======== TEXT PROVIDED

John Crudele

John Crudele

Business

Census to give cheaters summer (tough) lovin’

The Labor Department is putting the screws to the folks who are cheating on the unemployment and inflation surveys.

Sources tell me the Bureau of Labor Statistics is forcing the Census Bureau to change the way it fact-checks the surveys that produce some of the most important economic statistics compiled by the government.

And that tells me the Labor Department must believe there are substantial irregularities in the numbers.

I think it’s well past the time the Labor Department owns up to the fact that its surveys have been corrupted by manipulation.

Now it needs to determine how far back this problem goes.

Census produces a number of different surveys for the Labor Department and many more for other government agencies.

Up until now, Census field representatives — the people who actually conduct the surveys — were policed by their own supervisors. Now, apparently at the insistence of the Labor Department, the surveys will be checked by Census employees outside the field rep’s own region.

================

◆ GOAL OF THE EXERCISE
According to the column on the Census Bureau surveys, who policed the Census field representatives up until now?

======== PROVIDED DATA

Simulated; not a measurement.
{"material": "Pnma Ni₂Si(100) on Pm-3m ErMg(110)", "family": "joints between two conductors", "design": {"substrate": "ErMg", "film": "Ni2Si", "fit": 1}, "method": "One abrupt interface between two stoichiometric slabs in vacuum, at 0 K, with the film strained to the substrate. Indices are on the axes of each space group's standard setting. Each crystal was relaxed beforehand in r²SCAN+rVV10 in VASP. The learned potential PET-MAD ranked its faces and endings, and with D3 chose the arrangement, and but for magnetic metals and some other magnets set the film's thinning and inner displacements and each slab's far face, which DFT holds as they are. r²SCAN+rVV10 in our DFT code (PAW, 480 eV, dipole correction) relaxed up to 6 Å on each side of the interface, and the same atoms of each slab alone, for up to three pairs of endings. The values are those of the pair with the highest work of separation less the cost of its two cuts, which is the potential's less what the bare slabs gain in DFT.", "check_against_measurements": {"summary": "The works were compared with published values for 30 pairs. The 6 pairs of solid elements, whose values rest on estimated surface energies, were 0.27 J/m² off (root mean square), but the 24 of a metal on a carbide, nitride or boride, mostly measured as liquid drops and then raised by 28% (the median by which the solid metals' calculated surface energies exceed their liquids' measured surface tensions), were 1.3 J/m² too high on average, and their differences hardly beat predicting none (1.15 against 1.26 J/m²). The work functions of 41 faces, nearly all of elements, were 0.31 eV off, and 0.11 eV too low on average. Works between other compounds, and the distance, are unchecked. About a fifth of the library was added after this comparison: most of its magnets, ordered alloys and semimetals, every crystal of over 24 atoms, and those with Pr, Nd or a noble gas.", "properties": {"work of separation": {"bar": "missed, with an error in a change of 1.18 J/m², against a bar of 0.45 and 1.44 for predicting no change", "least_change_taken_as_resolved": "1.45 J/m²"}, "contact potential": {"bar": "missed, with an error in a change of 0.41 eV, against a bar of 0.30 and 0.82 for predicting no change", "least_change_taken_as_resolved": "0.45 eV"}}}, "known_limit": "Where our DFT code holds a lanthanide's 4f shell in the core, it uses pslibrary's PAW files with an added f projector. That projector was set by agreement with VASP, so a repeat in VASP isn't wholly independent.", "warnings": ["The 4f electrons of Er are held in the core, as for a trivalent atom, by pslibrary's PAW files with an added f projector that was set by agreement with VASP.", "Nothing tests how far the two crystals would react in time, or whether this interface could be grown. Other faces, endings or oxygen contents can give very different values."], "caution": "Some of these results are doubtful; see the notes after them.", "substrate": {"formula": "ErMg", "space_group": "Pm-3m", "lattice_lengths_A": [3.749, 3.749, 3.749], "face": "(110)", "cells_in_the_ending": 1, "outer_planes_before_relaxing": "ErMg, ErMg at 2.7 Å", "on_the_relaxed_bare_face": "each element's outermost atom lies at a depth of 0.0 Å for Mg and 0.3 Å for Er", "bare_work_function_eV": 3.82}, "film": {"formula": "Ni2Si", "space_group": "Pnma", "lattice_lengths_A": [4.913, 3.698, 6.996], "face": "(100)", "cells_in_the_ending": 1, "outer_planes_before_relaxing": "Ni, Ni at 0.4 Å, NiSi at 1.1 Å, NiSi at 1.7 Å", "on_the_relaxed_bare_face": "each element's outermost atom lies at a depth of 0.0 Å for Ni and 0.7 Å for Si", "note": "The lattice lengths are the unstrained crystal's, and the bare levels the strained film's.", "bare_work_function_eV": 4.53}, "fit": "3 cells of Ni₂Si(100) on 4 of ErMg(110), with [010] along [001], in 79.5 Å² and 130 atoms; the film is strained by +1.4% and +1.0% in the plane and −1.2% along its normal", "values": {"work_of_separation_J_per_m2": 3.76, "shortest_distance_across_A": 2.47, "contact_potential_eV": 0.71}, "standard_errors": {}, "definitions": {"work_of_separation_J_per_m2": "The energy to part the interface into two relaxed slabs, with the film still strained.", "shortest_distance_across_A": "The shortest distance between an atom of the substrate and one of the film.", "contact_potential_eV": "The film's work function less the substrate's, on the bare faces that join."}, "search": ["the learned potential PET-MAD, with D3's dispersion, relaxed 30 placings of 3 pairs of endings, and has a work of separation of 3.81 J/m² for this one", "ErMg ends, before relaxing and in one cell of its face, in ErMg, ErMg at 2.7 Å", "Ni₂Si ends, before relaxing and in one cell of its face, in Ni, Ni at 0.4 Å, NiSi at 1.1 Å, NiSi at 1.7 Å", "the potential has no spin, and was given Y in place of Er"], "other_endings": ["in the same DFT with Ni₂Si ending in Ni, NiSi at 0.7 Å, NiSi at 1.3 Å, Ni at 2.0 Å, which ranks 0.34 J/m² behind: contact potential +0.94 eV and work of separation 3.34 J/m², with a bare work function of 4.77 eV for Ni₂Si and Ni–Mg nearest across (its joined cell's furthest atom, of Er, moved 0.69 Å)", "in the same DFT with Ni₂Si ending in NiSi, NiSi at 0.7 Å, Ni at 1.4 Å, Ni at 1.8 Å, which ranks 0.59 J/m² behind: contact potential +0.78 eV and work of separation 3.18 J/m², with a bare work function of 4.61 eV for Ni₂Si and Ni–Er nearest across (its joined cell's furthest atom, of Mg, moved 1.08 Å)"], "bonding": "shortest distance across 2.47 Å (Ni–Er, the film's atom first); contacts within 1.17 times their covalent radii and 0.7 Å of both atoms' shortest: Ni–Er 21.4 per nm² at 2.47–3.09 Å, Ni–Mg 15.1 per nm² at 2.47–3.06 Å, Si–Mg 1.3 per nm² at 2.84 Å, Si–Er 8.8 per nm² at 2.86–3.12 Å", "structure": {"cell_A": [[3.749, 0.0, 0.0], [0.0, 21.205, 0.0], [0.0, 0.0, 38.4]], "symbols": "Er Mg Er Mg Er Mg Er Mg Er Mg Er Mg Er Mg Er Mg Er Mg Er Mg Er Mg Er Mg Er Mg Er Mg Er Mg Er Mg Er Mg Er Mg Er Mg Er Mg Ni Si Si Ni Ni Ni Ni Si Si Ni Ni Ni Ni Si Si Ni Ni Ni Ni Si Si Ni Ni Ni Ni Si Si Ni Ni Ni Ni Si Si Ni Ni Ni Ni Si Si Ni Ni Ni Ni Si Si Ni Ni Ni Ni Si Si Ni Ni Ni Ni Si Si Ni Ni Ni Ni Si Si Ni Ni Ni Ni Si Si Ni Ni Ni Ni Si Si Ni Ni Ni Ni Si Si Ni Ni Ni Ni Si Si Ni Ni Ni", "substrate_atoms": 40, "positions_from_the_learned_potential_A": [[3.75, 21.19, 7.6], [1.87, 2.64, 7.45], [3.74, 2.65, 10.14], [1.87, 0.0, 10.22], [0.0, 0.0, 12.87], [1.87, 2.65, 12.87], [3.75, 2.69, 15.49], [1.88, 0.01, 15.69], [0.0, 0.29, 18.51], [1.87, 2.91, 18.05], [3.75, 5.29, 7.6], [1.87, 7.94, 7.45], [3.74, 7.95, 10.14], [1.87, 5.3, 10.22], [0.0, 5.3, 12.87], [1.87, 7.95, 12.87], [0.0, 7.97, 15.41], [1.88, 5.34, 15.67], [0.0, 5.47, 18.49], [1.88, 8.03, 17.86], [3.75, 10.59, 7.6], [1.87, 13.24, 7.45], [3.74, 13.25, 10.14], [1.87, 10.6, 10.22], [0.0, 10.6, 12.87], [1.87, 13.25, 12.87], [3.75, 13.2, 15.43], [1.87, 10.58, 15.81], [0.0, 10.56, 18.85], [1.88, 12.94, 18.03], [3.75, 15.89, 7.6], [1.87, 18.54, 7.45], [3.74, 18.55, 10.14], [1.87, 15.9, 10.22], [0.0, 15.9, 12.87], [1.87, 18.55, 12.87], [3.75, 18.51, 15.64], [1.88, 15.84, 15.6], [0.0, 15.51, 18.43], [1.87, 18.64, 18.41], [3.75, 0.9, 30.95], [3.75, 19.82, 30.86], [1.87, 16.21, 30.5], [1.87, 18.54, 30.37], [1.87, 20.93, 29.84], [3.75, 17.05, 29.43], [3.75, 19.44, 28.62], [3.75, 0.56, 28.65], [1.87, 18.22, 28.12], [1.87, 15.9, 28.04], [1.87, 20.55, 27.36], [3.75, 17.5, 26.95], [0.0, 0.92, 26.34], [3.75, 19.81, 26.2], [1.88, 16.28, 25.75], [1.87, 18.59, 25.61], [1.87, 21.07, 25.0], [3.75, 16.92, 24.57], [3.75, 19.43, 23.97], [3.75, 0.55, 23.8], [1.87, 18.2, 23.39], [1.87, 15.9, 23.11], [1.87, 20.5, 22.65], [3.75, 17.48, 22.25], [0.0, 0.89, 21.51], [0.0, 19.8, 21.2], [1.88, 16.34, 20.72], [1.87, 18.59, 21.06], [1.88, 20.91, 20.3], [0.0, 17.59, 19.9], [3.75, 15.04, 30.95], [3.75, 12.75, 30.86], [1.87, 9.14, 30.5], [1.87, 11.47, 30.37], [1.87, 13.86, 29.84], [3.75, 9.98, 29.43], [3.75, 12.37, 28.62], [3.75, 14.7, 28.65], [1.87, 11.15, 28.12], [1.87, 8.83, 28.04], [1.87, 13.48, 27.36], [3.75, 10.44, 26.95], [0.0, 15.06, 26.34], [3.75, 12.74, 26.2], [1.88, 9.21, 25.75], [1.87, 11.52, 25.61], [1.88, 14.0, 24.95], [3.75, 9.94, 24.52], [0.0, 12.38, 23.94], [0.0, 14.68, 23.73], [1.87, 11.17, 23.25], [1.87, 8.86, 23.21], [1.87, 13.42, 22.54], [3.75, 10.47, 22.02], [0.0, 15.14, 21.47], [0.0, 12.88, 20.96], [1.88, 9.18, 20.85], [1.87, 11.58, 20.76], [1.88, 14.1, 20.21], [0.01, 8.12, 19.49], [3.75, 7.97, 30.95], [3.75, 5.68, 30.86], [1.87, 2.07, 30.5], [1.87, 4.41, 30.37], [1.87, 6.8, 29.84], [3.75, 2.91, 29.43], [3.75, 5.3, 28.62], [3.75, 7.63, 28.65], [1.87, 4.08, 28.12], [1.87, 1.76, 28.04], [1.87, 6.41, 27.36], [3.75, 3.37, 26.95], [0.0, 7.99, 26.34], [3.75, 5.67, 26.2], [1.88, 2.14, 25.75], [1.87, 4.45, 25.61], [1.87, 6.9, 25.01], [3.75, 2.8, 24.55], [3.75, 5.28, 23.94], [3.75, 7.63, 23.95], [1.87, 4.06, 23.3], [1.87, 1.77, 23.12], [1.87, 6.33, 22.65], [3.75, 3.34, 22.15], [0.0, 7.94, 21.77], [0.0, 5.64, 21.37], [1.88, 2.01, 20.73], [1.87, 4.38, 20.74], [1.88, 6.85, 20.3], [0.0, 2.93, 19.79]], "relaxed_positions_A": [[3.75, 21.19, 7.6], [1.87, 2.64, 7.45], [3.74, 2.65, 10.14], [1.87, 0.0, 10.22], [0.0, 0.0, 12.87], [1.87, 2.65, 12.87], [3.75, 2.67, 15.52], [1.87, -0.01, 15.67], [0.0, 0.33, 18.46], [1.87, 2.95, 18.01], [3.75, 5.29, 7.6], [1.87, 7.94, 7.45], [3.74, 7.95, 10.14], [1.87, 5.3, 10.22], [0.0, 5.3, 12.87], [1.87, 7.95, 12.87], [0.0, 7.97, 15.39], [1.87, 5.33, 15.65], [0.0, 5.5, 18.5], [1.87, 8.03, 17.82], [3.75, 10.59, 7.6], [1.87, 13.24, 7.45], [3.74, 13.25, 10.14], [1.87, 10.6, 10.22], [0.0, 10.6, 12.87], [1.87, 13.25, 12.87], [3.75, 13.24, 15.42], [1.87, 10.6, 15.77], [0.0, 10.53, 18.85], [1.87, 12.9, 18.01], [3.75, 15.89, 7.6], [1.87, 18.54, 7.45], [3.74, 18.55, 10.14], [1.87, 15.9, 10.22], [0.0, 15.9, 12.87], [1.87, 18.55, 12.87], [3.75, 18.52, 15.6], [1.87, 15.85, 15.59], [0.0, 15.43, 18.44], [1.87, 18.65, 18.35], [3.75, 0.9, 30.97], [3.75, 19.82, 30.88], [1.87, 16.2, 30.51], [1.87, 18.54, 30.38], [1.87, 20.93, 29.85], [3.75, 17.04, 29.44], [3.75, 19.43, 28.64], [3.75, 0.56, 28.67], [1.87, 18.21, 28.13], [1.87, 15.9, 28.06], [1.87, 20.54, 27.37], [3.75, 17.5, 26.96], [0.0, 0.92, 26.36], [3.75, 19.81, 26.21], [1.88, 16.27, 25.76], [1.87, 18.58, 25.62], [1.88, 21.11, 24.97], [3.75, 16.88, 24.55], [3.75, 19.42, 24.0], [3.75, 0.51, 23.7], [1.87, 18.2, 23.37], [1.88, 15.91, 23.07], [1.87, 20.46, 22.62], [3.75, 17.53, 22.22], [0.0, 0.89, 21.46], [0.0, 19.81, 21.06], [1.87, 16.32, 20.69], [1.87, 18.58, 20.99], [1.87, 20.95, 20.25], [0.0, 17.51, 19.84], [3.75, 15.03, 30.97], [3.75, 12.75, 30.88], [1.87, 9.14, 30.51], [1.87, 11.47, 30.38], [1.87, 13.86, 29.85], [3.75, 9.98, 29.44], [3.75, 12.36, 28.64], [3.75, 14.7, 28.67], [1.87, 11.14, 28.13], [1.87, 8.83, 28.06], [1.87, 13.47, 27.37], [3.75, 10.43, 26.96], [0.0, 15.05, 26.36], [3.75, 12.74, 26.21], [1.88, 9.2, 25.76], [1.87, 11.52, 25.62], [1.88, 14.04, 24.93], [3.75, 9.9, 24.52], [0.0, 12.37, 23.96], [0.0, 14.65, 23.66], [1.87, 11.17, 23.27], [1.88, 8.87, 23.19], [1.87, 13.38, 22.52], [3.75, 10.49, 22.02], [0.0, 15.14, 21.44], [0.0, 12.87, 20.91], [1.87, 9.16, 20.84], [1.87, 11.55, 20.71], [1.87, 14.09, 20.18], [0.0, 8.13, 19.42], [3.75, 7.97, 30.97], [3.75, 5.68, 30.88], [1.87, 2.07, 30.51], [1.87, 4.4, 30.38], [1.87, 6.79, 29.85], [3.75, 2.91, 29.44], [3.75, 5.3, 28.64], [3.75, 7.63, 28.67], [1.87, 4.07, 28.13], [1.87, 1.76, 28.06], [1.87, 6.41, 27.37], [3.75, 3.36, 26.96], [0.0, 7.98, 26.36], [3.75, 5.67, 26.21], [1.88, 2.14, 25.76], [1.87, 4.45, 25.62], [1.88, 6.94, 24.99], [3.75, 2.75, 24.53], [3.75, 5.26, 23.96], [3.75, 7.61, 23.88], [1.87, 4.04, 23.32], [1.88, 1.76, 23.07], [1.87, 6.3, 22.62], [3.75, 3.37, 22.13], [0.0, 7.96, 21.72], [0.0, 5.65, 21.35], [1.87, 2.06, 20.71], [1.87, 4.41, 20.7], [1.87, 6.85, 20.25], [0.0, 2.93, 19.73]], "largest_force_eV_per_A": 0.02}, "notes_on_the_results": {"warnings": ["The joined cell has rearranged, moving an atom of Ni in Ni₂Si by 1.8 Å, and another search could end elsewhere."]}, "run_times": ["structure search with the learned potential PET-MAD and D3 (130 atoms): 217 s on 16 vCPUs (AMD EPYC).", "r²SCAN+rVV10 relaxation of a slab in our DFT code, 7 runs (40 to 130 atoms): 42 to 801 s each on 16 vCPUs (AMD EPYC, Intel Xeon).", "r²SCAN+rVV10 single point of a slab in our DFT code, 7 runs (40 to 130 atoms): 29 to 807 s each on 16 vCPUs (AMD EPYC, Intel Xeon)."]}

================

◆ RESULT BELOW
Their own supervisors.